While more commonplace, both the pan fried mini pork gyoza ($8) and the meatball appetizers ($8) were large and pleasant. I’d definitely give the edge to the gyoza — purse-shaped dumplings with fun-to-munch, pan-crisped bottoms and juicy, scallion-flecked ground-pork fillings. If the meatballs seemed hardly artisanal, their sweet-tangy glaze and springy textures made them easy to eat.
I could say something similar about Kirin’s traditional-style ramen: the classic shoyu ($12.50), whose clear broth featured an appealing baconlike flavor countered by spinach; and the classic miso ($13), whose opaque broth had rich-and-savory peanut butter notes.
Each also had loads of decent noodles, plus scallions, bamboo shoots, one slice of roast pork (thick and good-tasting but not tender) and half a respectable ramen egg. Though not as nuanced or as prettily presented as the best versions in town, both soups were huge and satisfying meals.

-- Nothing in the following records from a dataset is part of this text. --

DFT results

When Mg2PbI6 [C2/m] is calculated with rVV10, the formation enthalpy is -1.25 eV atom⁻¹.
When TiNi₂Al [P4/mmm, tetragonal] is calculated with r2SCAN+rVV10 (remark: doubtful: it includes the strain energy of another functional's geometry), the formation enthalpy is -0.52 eV atom⁻¹.
We ran GGA-PBEsol on Sr₂Zn₂In₂GaPb₃ [C2, monoclinic] and found that its formation enthalpy is -0.24 eV atom⁻¹.
When BaRu₂SiP [I4mm, tetragonal] is calculated with HSE06 hybrid DFT (remark: doubtful: it includes the strain energy of another functional's geometry), the formation enthalpy is -0.92 eV atom⁻¹.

First-principles data

KAgF5 (potassium silver fluoride), (100) thin film, about 13 Å thick (on the ordered crystal's own axes), with Cl for the outermost F
functional: LDA
work function: 8.26 eV

Mg-Y-Ni compound Mg2YNi, (001) thin film, about 12 Å thick (on the ordered crystal's own axes), with Cd for the outermost Mg
functional: PBEsol
work function: 3.86 eV

Ag-Cu-Al compound Ag4Cu3Al [#160], (11-20) surface, 4.2 Å film
functional: SG4
work function: 4.32 eV

Ba-Pt-Pd-Al compound BaPtPdAl2 [#67], (110) surface, 4.5 Å film
functional: r²SCAN+SOC
work function: 2.43 eV

MoVS3Se [#8], two-dimensional (2D) nanosheet, 2 layers
functional: HSEsol
remark: doubtful
work function: 6.18 eV

HfAuIn [Cmcm], (001) surface, 5.1 Å film
functional: r²SCAN+SOC
work function: 3.98 eV

Ti6In2N (titanium indium nitride), (111) thin film, about 10 Å thick (on the ordered crystal's own axes)
functional: LDA
work function: 4.72 eV

Ba2N (barium nitride) [#166], (10-11) surface, 6.7 Å film
functional: PBEsol
work function: 2.16 eV

YMnAu4 [P4/mmm], (110) surface, 10.0 Å film
functional: r²SCAN
work function: 4.02 eV

Mo-Pt compound MoPt5 [#65], (010) surface, 5.9 Å film
functional: r²SCAN
work function: 5.20 eV

Fe9Ge (iron germanide) [#12], (010) surface, 4.0 Å film
functional: PBEsol
work function: 4.85 eV

V3Mo2Ru [P4/mmm], (110) surface, 8.5 Å film
functional: r²SCAN+SOC
work function: 4.65 eV

Sc-Ru-Pd compound Sc5RuPd4 [#123], (110) surface, 9.1 Å film
functional: HSE06
work function: 3.74 eV

Be-Hf compound Be2Hf [#191], (11-20) surface, 7.5 Å film
functional: optB86b-vdW
work function: 4.47 eV

VPt2S4Te2 [#12], two-dimensional (2D) nanosheet, 2 layers
functional: HISS
remark: doubtful: the cells may differ in a second way, such as a distortion that only some of them made, so their differences needn't come from the stated change
work function: 6.02 eV

PtAl4Si (platinum aluminum silicide) [#166], (10-10) surface, 4.9 Å film
functional: N12
work function: 3.96 eV

Nb-W-Mo compound NbW6Mo5 [#71], (001) surface, 6.7 Å film
functional: r²SCAN+SOC
work function: 4.79 eV

MoGeSi (110) [#123], 4.6 Å film
functional: PBEsol
work function: 4.53 eV

Y2InN (yttrium indium nitride) [#63], (001) surface, 7.2 Å film
functional: r²SCAN+D3(BJ)
work function: 2.99 eV

LaMnRuP2 (lanthanum manganese ruthenium phosphide) [#119], (100) surface, 8.0 Å film
functional: HSE06
remark: doubtful
work function: 3.54 eV

Ti-Ru-Zn compound Ti3RuZn2, (101) thin film, about 9 Å thick ({310} on the underlying cubic axes), with Zr for the outermost Ti
functional: r²SCAN
remark: doubtful
work function: 3.55 eV

Rh4CuAl5 [P4/mmm], (101) surface, 11.6 Å film
functional: r²SCAN
work function: 3.91 eV

HfTa2N (hafnium tantalum nitride) [#129], (100) surface, 4.9 Å film
functional: r²SCAN
work function: 3.51 eV

Y2AuCuSi2 (yttrium gold copper silicide) [#187], (11-20) surface, 6.3 Å film
functional: r²SCAN
work function: 4.25 eV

Frankly, the ramen I preferred here didn’t have a “classic” designation. These include tan tan men ($13.50), Kirin’s version of a popular-in-Japan riff on Sichuan dandan noodles. This simple-but-likeable soup was quite refreshing, especially when ordered chilled (a menu option) on a hot afternoon. Its other attributes were marinated ground beef, attractive cucumber segments and a spicy broth bearing citrusy, sweet and eggy notes.
The ramen I enjoyed most was the raksa curry ($14), which was similar to a Thai-style curry. It starred a spicy broth enriched with coconut milk, dark-meat chicken, shellfish notes and abundant vegetables. Dishes like this — and the prospect of sampling other dishes here (like tomato-and-cheese ramen, sauteed shishito peppers and the “coming soon” sushi) — will definitely lure me back to, umm, the Cooks Near Cooke area.
Kirin Noodle Bar
4227 N. High St., Clintonville
Hours: 11 a.m. to 9 p.m. Monday, Wednesday, Thursday, Sunday; 11 a.m. to 9:30 p.m. Friday and Saturday; closed Tuesday.